With bipartisan support in the beginning — former GOP Sen. Pete Domenici helped obtain congressional earmarks for the project back in the 1990s — and a big boost from Democratic Gov. Bill Richardson, the spaceport was viewed less favorably by Richardson’s successor, Gov. Susana Martinez. Early on, she failed to see the potential for this fledgling industry to be launched from New Mexico. That changed during her two terms, although she cut funding for it even as she pushed to attract tenants and businesses.
Despite delays, other tenants began inhabiting the hangar, bringing in revenue and asserting their faith in the notion that someday, regular flights to space would be commonplace. Right now, about 80 percent of the spaceport’s $10 million annual budget is being covered through leases and service charges paid by facility private operators. State appropriations and tax revenues make up the remainder.
Lujan Grisham has the good fortune of taking office just as the elements that could lead to long-term success for the venture are coming together. Once Virgin Galactic is up and running, tourists are expected to fork over $250,000 a ticket to fly some 60-plus miles above the Earth. A Reuters report last year stated that some 700 people already have paid a deposit for the flights. There, they will experience weightlessness and a view of the planet that most will never see.
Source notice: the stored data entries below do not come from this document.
Nb8Pd in Fmmm, wavelength: 633, thickness: 10
functional: r²SCAN+rVV10, for the best-conducting or the mean polarisation
first plasmon energy E_p (best-conducting or mean polarisation): 10.92 eV

Y2ThSe4 in Cmmm
functional: r²SCAN+rVV10, for the best-conducting or the mean polarisation
first plasmon energy E_p (best-conducting or mean polarisation): 1.76 eV

Li2MgIr in P-43m
functional: r²SCAN, for the best-conducting or the mean polarisation
remark: above a zero of ε1 at 0.84 eV that is too damped to count
first plasmon energy E_p (best-conducting or mean polarisation): 6.70 eV

LiMg2Pt2Ge2 in P-4m2, wavelength: 633, thickness: 10
functional: PBEsol, for the best-conducting or the mean polarisation
first plasmon energy E_p (best-conducting or mean polarisation): 2.33 eV

BaMg2Al2 in I4/mmm
functional: r²SCAN, for the best-conducting or the mean polarisation
remark: above a zero of ε1 at 2.35 eV that is too damped to count
first plasmon energy E_p (best-conducting or mean polarisation): 10.54 eV

CaCd2Ge2 in I4/mmm
functional: r²SCAN, for the best-conducting or the mean polarisation
first plasmon energy E_p (best-conducting or mean polarisation): 11.07 eV

Zn2F5 in Cmmm
functional: r²SCAN+rVV10, for the best-conducting or the mean polarisation
first plasmon energy E_p (best-conducting or mean polarisation): 3.08 eV

CdTaS2 in P6_3/mmc
functional: r²SCAN+rVV10, for the best-conducting or the mean polarisation
first plasmon energy E_p (best-conducting or mean polarisation): 1.65 eV

CuBe in Pm-3m
functional: r²SCAN, for the best-conducting or the mean polarisation
first plasmon energy E_p (best-conducting or mean polarisation): 3.24 eV

gold dioxide (AuO2) in P4_2/mnm
functional: r²SCAN, for the best-conducting or the mean polarisation
first plasmon energy E_p (best-conducting or mean polarisation): 8.39 eV

Hg3WF6 in P-31m
functional: r²SCAN, for the best-conducting or the mean polarisation
first plasmon energy E_p (best-conducting or mean polarisation): 4.41 eV

TaSeS in R3m
functional: r²SCAN, for the best-conducting or the mean polarisation
remark: above a zero of ε1 at 1.89 eV that is too damped to count
first plasmon energy E_p (best-conducting or mean polarisation): 21.67 eV

WNiP2 in P6_3/mmc
functional: r²SCAN, for the best-conducting or the mean polarisation
first plasmon energy E_p (best-conducting or mean polarisation): 22.41 eV

Rb2TlPo6 in Immm
functional: r²SCAN+rVV10, for the best-conducting or the mean polarisation
first plasmon energy E_p (best-conducting or mean polarisation): 4.77 eV

Li2Zn3Al in P6_3/mmc
functional: r²SCAN, for the best-conducting or the mean polarisation
first plasmon energy E_p (best-conducting or mean polarisation): 12.33 eV

MgAuGe in F-43m
functional: r²SCAN, for the best-conducting or the mean polarisation
first plasmon energy E_p (best-conducting or mean polarisation): 2.29 eV

LiMg2In3 in Pmma
functional: r²SCAN, for the best-conducting or the mean polarisation
first plasmon energy E_p (best-conducting or mean polarisation): 11.62 eV

Y4SbTe3 in Pm-3m
functional: r²SCAN, for the best-conducting or the mean polarisation
remark: above a zero of ε1 at 1.72 eV that is too damped to count
first plasmon energy E_p (best-conducting or mean polarisation): 15.89 eV

Sc2PdPt in Fm-3m
functional: r²SCAN, for the best-conducting or the mean polarisation
remark: above a zero of ε1 at 2.58 eV that is too damped to count
first plasmon energy E_p (best-conducting or mean polarisation): 11.01 eV

BaMg2Ge2 in I4/mmm
functional: r²SCAN, for the best-conducting or the mean polarisation
remark: above a zero of ε1 at 0.43 eV that is too damped to count
first plasmon energy E_p (best-conducting or mean polarisation): 12.05 eV

Ba2BiPtO6 in Fm-3m
functional: r²SCAN, for the best-conducting or the mean polarisation
first plasmon energy E_p (best-conducting or mean polarisation): 1.27 eV

Ca2Al7Si in P4mm
functional: r²SCAN, for the best-conducting or the mean polarisation
first plasmon energy E_p (best-conducting or mean polarisation): 13.89 eV

Lu4ReTe2 in I4/mcm, wavelength: 633, thickness: 10
functional: r²SCAN+rVV10, for the best-conducting or the mean polarisation
remark: above a zero of ε1 at 1.01 eV that is too damped to count
first plasmon energy E_p (best-conducting or mean polarisation): 15.12 eV

ZnAl in P-6m2, wavelength: 633, thickness: 10
functional: PBEsol, for the best-conducting or the mean polarisation
first plasmon energy E_p (best-conducting or mean polarisation): 14.77 eV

What Domenici saw, what Richardson saw and what taxpayers in Doña Ana and Sierra counties realized, is that playing the long game can pay off.
Building a spaceport for a new industry is less about the buzzy idea of humans in suborbital flight; it’s about the opportunity to build an aerospace industry in a state where science has played such a huge role.
As George Whitesides, CEO of Virgin Galactic and its sister organization, The Spaceship Co., said in making the announcement: “The first photograph of Earth from space was taken over New Mexico in October of 1946. How inspiring and appropriate that the state will soon host the first regular commercial spaceflight service, which will enable thousands of people to see Earth from space with their own eyes.”
New Mexico is made for this industry. Now, we can watch it take off.